V3, a 12AT7 is your reverb driver, which gets BIG volts on pins 1 and 6, its plates. Pins 1 & 6 are common, they should be jumpered together and have the same volts on them. It's hard to see how they could be disconnected. They are fed by the blue wire from the reverb tranny. Maybe you made a scale error [439 vs 4.37] here; they should have ~~430 volts on them. Appears you have good volts on pin 1 but a 12A_7 isn't going to work at all with 4.x volts on its plate. Does that third tube get VERY hot? (It should...very noticeably hotter than any other tube for given period of being on) At the same time, the voltage readings seem fine on the FIRST list you supplied. If the volts on your first list are correct (suspect they are) then the reverb driver tube V3 is OK. Move on.
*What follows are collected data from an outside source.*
Predictions of a model fitted to DFT (not first-principles results):

compound & space group & theory & estimated energy gap [eV] \\
\hline
Al$_{4}$As$_{6}$GaGeSc & C2/c, #15 & ML-HSE06 & 0.8 \\
Cs2SnSe3 & C2/m & ML-HSE06 & 2.7 \\
CrO$_{10}$P$_{3}$ & P$\bar{4}$m2, #115 & ML-HSE06 & 1.5 \\
iron gold fluoride (FeAu$_{2}$F$_{8}$) & P2$_{1}$/c, #14 & ML-HSE06 & 2.2 \\
radium molybdenum oxide (Ra$_{2}$MoO$_{4}$) & Pnma, #62 & ML-G0W0 with spin-orbit coupling & 1.9 \\
sodium lanthanum actinium telluride (Na$_{2}$LaAcTe$_{4}$) & P2/m, #10 & ML-HSE06 & 2.1 \\
Sr3La21Sn4Sb20 & C2 & ML-HSE06 & 0.0 \\
HfSi2N4 & R-3m & ML-HSE06 & 2.7 \\
lead hafnium titanium oxide (Pb$_{5}$HfTi$_{4}$O$_{15}$) & Cmm2, #35 & ML-GW (G₀W₀@r²SCAN) & 3.6 \\
Li$_{5}$Nb$_{8}$Ra$_{4}$Sr$_{6}$Te$_{12}$ & I$\bar{4}$, #82 & ML-HSE06 & 0.0 \\
Ag$_{6}$Ba$_{9}$Ca$_{2}$O$_{15}$Sr$_{3}$ & P4/nmm, #129 & ML-HSE06 & 0.0 \\
Ba$_{2}$Gd$_{2}$Hf$_{7}$O$_{25}$W$_{2}$ & R$\bar{3}$, #148 & ML-DD-r²SCANH with spin-orbit coupling & 5.3 \\
Pd9Au2Zn & P4/mmm & ML-HSE06 & 0.0 \\
chalcopyrite-type LiN$_{2}$P & - & ML-HSE06 & 5.3 \\
EuGa$_{2}$GeSi & P$\bar{3}$m1, #164 & ML-HSE06 & 0.0 \\
calcium cadmium hydride (Ca$_{2}$CdH$_{6}$) & P4$_{2}$/mnm, #136 & ML-HSEsol & 3.0 \\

V4 does not seem right. Section 1-2-3 seems OK. Section 6-7-8 your plate voltage is low (107 vs 280) and you probably should not have "the same" volts on the grid and cathode (pins 7 & 8) of that section. Pin 7, grid, comes (through a resistor) from the wiper of the reverb control. Did you make the ground connection on the cold side of that pot? (leftmost terminal as viewed from the rear) And/or...if you have a leaky cap in the reverb coupling cap (a .003) that is putting DC on that grid (via the reverb control) that will mess with the bias of that tube and disrupt its mojo. Possible wiring error or leaky cap.
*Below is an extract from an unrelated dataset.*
ML-r²SCAN+rVV10 shifted to the HSE06 gap gives N12H13FSe4 in P2/m, monoclinic an estimated absorption onset relative to the band gap of 0.111 eV.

V5 is your tremolo tube. Pin 1 should have about 280 volts on it. It is much higher in your readout, plus, BOTH cathodes of the two triodes within your V5, are effectively at zero. As for the 1-2-3 section, it is clearly not conducting. If it was conducting, we would see a voltage drop across its 220K plate resistor (we don't; that plate sits at the supplied B+ of 440 v) and its cathode would lifted off zero by about 2 volts. It's not (from strictly your voltage readings) possible to derive what's going on with your V5 but it's very not right. Both those cathodes should be at about 1.5 - 2 volts. If they are not---the tube (either half) is not conducting.
Otherwise, things seem pretty normal.
Do you get reverb crash if you shake the amp cabinet (with the reverb can in it) ?
Are you sure your reverb cables are sound?